▶ INSTRUCTIONS FOR THE TASK:
Transcribe the rest of the listing below, starting with the line that contains "r²SCAN+U run on" and ending with the last line, exactly as written.

▶ DATA LISTING:

*** Begin section ***

{"formula": "orthorhombic KCuZrS3", "sg": "Cmcm", "case": "-1% (100) biaxial strain", "xc": "DFT-LDA", "remark": "doubtful", "me* [m₀]": 0.56}
{"formula": "ZnSnO2", "sg": "P4mm", "xc": "r²SCAN+D3(BJ)", "me* [m₀]": 0.51}
{"formula": "orthorhombic zirconium germanate", "sg": "Pmn2_1", "xc": "DFT (PBE)", "me* [m₀]": 0.38}
{"formula": "Pb9TiO11", "sg": "P4", "case": "-0.75% biaxial strain in the (001) plane", "xc": "PBE+D3(BJ)", "me* [m₀]": 0.48}
{"formula": "SrAl2HfO6", "sg": "R32", "case": "at 4 GPa", "xc": "rVV10", "me* [m₀]": 0.67}
{"formula": "MgInAlO4", "sg": "R3m", "xc": "DFT (PBE)", "me* [m₀]": 0.30}
{"formula": "rhombohedral ScCu3Se3", "sg": "R-3", "case": "at p = 5 GPa", "xc": "DFT (PBEsol)", "me* [m₀]": 0.82}
{"formula": "orthorhombic LiInSeTe", "sg": "I2_12_12_1", "xc": "DFT (PBE)", "me* [m₀]": 0.21}
{"formula": "rhombohedral CuCNSe", "sg": "R3m", "case": "lattice fixed to that of CuCNS", "xc": "DFT (PBEsol)", "me* [m₀]": 1.06}
{"formula": "CdZnSi2S6", "sg": "R3", "xc": "GLLB-SC", "me* [m₀]": 0.64}
{"formula": "GeSiO4", "sg": "C2", "case": "+0.8% biaxial strain in the (001) plane", "xc": "DFT-LDA", "me* [m₀]": 0.55}
{"formula": "GeSi15", "sg": "Amm2", "case": "+1.5% biaxial strain in the (010) plane", "xc": "optB88-vdW", "remark": "doubtful", "me* [m₀]": 0.50}
{"formula": "rhombohedral Ge5Si9", "sg": "R3m", "xc": "RPBE", "me* [m₀]": 0.28}
{"formula": "hexagonal WSeTe", "sg": "P-6m2", "case": "+2% (0001) biaxial strain", "xc": "PBE+D3(BJ)", "remark": "doubtful", "me* [m₀]": 0.44}
{"formula": "trigonal InSbNP", "sg": "P3m1", "xc": "PBE+D3(BJ)", "remark": "doubtful: the gap is so narrow that the bands may be inverted", "me* [m₀]": 0.07}
{"formula": "monoclinic MgCd4Zn3O8", "sg": "Pm", "xc": "revTPSS", "remark": "doubtful: the gap is so narrow that the bands may be inverted", "me* [m₀]": 0.07}
{"formula": "K4AgAuSbAs", "sg": "Cm", "xc": "PBEsol+D3", "me* [m₀]": 0.31}
{"formula": "monoclinic SnGe2SiO8", "sg": "Pm", "xc": "rSCAN", "me* [m₀]": 0.28}
{"formula": "h-boron nitride", "case": "at p = 4.5 GPa", "xc": "DFT (PBE)", "me* [m₀]": 0.41}
{"formula": "orthorhombic AlB5N6", "sg": "Amm2", "xc": "GFN1-xTB (tight binding)", "remark": "doubtful: it relaxed to a cell whose proportions differ from the given one's by over 8%", "me* [m₀]": 1.12}
{"formula": "orthorhombic SnGeSi2O8", "sg": "Imm2", "case": "+1.5% [010] uniaxial strain, lateral dimensions fixed", "xc": "optB88-vdW", "me* [m₀]": 0.27}
{"formula": "CuAgAl2Se4", "sg": "I-4", "case": "+2% biaxial strain in the (001) plane", "xc": "DFT (PBEsol)", "me* [m₀]": 0.11}
{"formula": "Ba2SrTi3O9", "sg": "Pmm2", "xc": "DFT (PBEsol)", "remark": "doubtful: the cell's symmetry or starting geometry may have kept it from a lower structure", "me* [m₀]": 0.61}
{"formula": "BiSbSeTe2", "case": "freestanding sheet, in-plane uniaxial ε = +0.8%, ⊥ shortest lattice translation", "xc": "RPBE+D3", "me* [m₀]": 0.10}
{"formula": "monoclinic KNaPt4Se3S3", "sg": "Cm", "case": "+1.6% (001) biaxial strain", "xc": "DFT (PBE)", "me* [m₀]": 0.40}
{"formula": "cubic Na3ZnYSe4", "sg": "P-43m", "xc": "r2SCAN meta-GGA", "me* [m₀]": 0.71}
{"formula": "hexagonal BaLa3Sb3S", "sg": "P-6m2", "xc": "DFT (PBE)", "remark": "doubtful", "me* [m₀]": 4.29}
{"formula": "monoclinic hafnia", "sg": "P2_1/c", "case": "-1.2% (001) biaxial strain", "xc": "r2SCAN meta-GGA", "me* [m₀]": 1.35}
{"formula": "rhombohedral CdPO3", "sg": "R3", "case": "uniaxial strain ε = -1.2% along [0001]", "xc": "DFT-LDA", "remark": "doubtful", "me* [m₀]": 1.58}
{"formula": "monoclinic Li2TaNbO6", "sg": "C2", "xc": "DFT-LDA", "me* [m₀]": 1.67}
{"formula": "monoclinic TaNbO5", "sg": "P2_1/m", "xc": "DFT (PBEsol)", "me* [m₀]": 0.56}
{"formula": "triclinic Ga2ScAlO6", "sg": "P1", "xc": "DFT-LDA", "me* [m₀]": 0.35}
Formula & Space group & Case & Theory & Volume [A^3/atom] \\
\hline
AlGaN (88.3% Al) & P6$_{3}$mc, #186 & random-alloy phase & r2SCAN meta-GGA & 10.5 \\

DFT results

HSE06 run on tetragonal NaMgP (P4/nmm, no. 129) finished: calculated Eg (direct) = 2.47 eV
r2SCAN run on cubic Zr4Os2N(211) (Fd-3m, no. 227) finished: γ_surf = 2.31 J m-2
r2SCAN run on β-HgS finished: rigidity modulus = 15 GPa, E = 40 GPa
RPBE against the same structure relaxed again run on hexagonal LaZnGa (P6_3/mmc, no. 194), compare: structure finished: E − E_ref (RPBE, ref: lower-energy structure in the trial report) = 20 meV atom⁻¹
r2SCAN run on orthorhombic MnAm2N3 (Immm, no. 71), neutral V_{N} center finished: total magnetic moment change ΔM upon vacancy formation = 0.91 Bohr magnetons
r²SCAN+rVV10 run on orthorhombic Sc2TiN(105) (Immm, no. 71) finished: workfunction = 3.00 eV
r2SCAN run on tetragonal Pr2InGe2 (P4/mbm, no. 127) finished: average volume per atom = 25.4 Å^3/atom; vs lab value: volume = 24.66 Å³/atom (diffraction)
G₀W₀@r²SCAN run on SeF6 (R-3), gap: G0W0 finished: minimum vertical gap from one-shot GW before the excitonic correction = 9.66 eV
r2SCAN run on monoclinic WSiO5 (Cc, no. 9) finished: mass per unit volume = 5.46 g/cm3, signed distance to the hull of all other phases (positive above) = 46 meV atom⁻¹, cohesive energy (E_coh) = 6.40 eV atom⁻¹
HSE06 run on monoclinic CuZnGaSe3 (Cm, no. 8), neutral V_{Se} center finished: total magnetic moment change ΔM upon vacancy formation = 0.00 Bohr magnetons
r²SCAN+U run on Ba3Mn2O8 (R-3m) finished: mass per unit volume = 5.33 g/cm3, signed distance to the hull of all other phases (positive above) = 1 meV atom⁻¹; vs lab value: density = 5.25 g/cm³
r2SCAN run on orthorhombic HfTiZnN (Cmcm, no. 63) finished: mass per unit volume = 9.32 g/cm3, signed distance to the hull of all other phases (positive above) = -14 meV atom⁻¹, cohesive energy (E_coh) = 5.53 eV atom⁻¹, electronic DOS g(EF) = 0.44 per eV per atom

*** End section ***

▶ YOUR SOLUTION:
r²SCAN+U run on Ba3Mn2O8 (R-3m) finished: mass per unit volume = 5.33 g/cm3, signed distance to the hull of all other phases (positive above) = 1 meV atom⁻¹; vs lab value: density = 5.25 g/cm³
r2SCAN run on orthorhombic HfTiZnN (Cmcm, no. 63) finished: mass per unit volume = 9.32 g/cm3, signed distance to the hull of all other phases (positive above) = -14 meV atom⁻¹, cohesive energy (E_coh) = 5.53 eV atom⁻¹, electronic DOS g(EF) = 0.44 per eV per atom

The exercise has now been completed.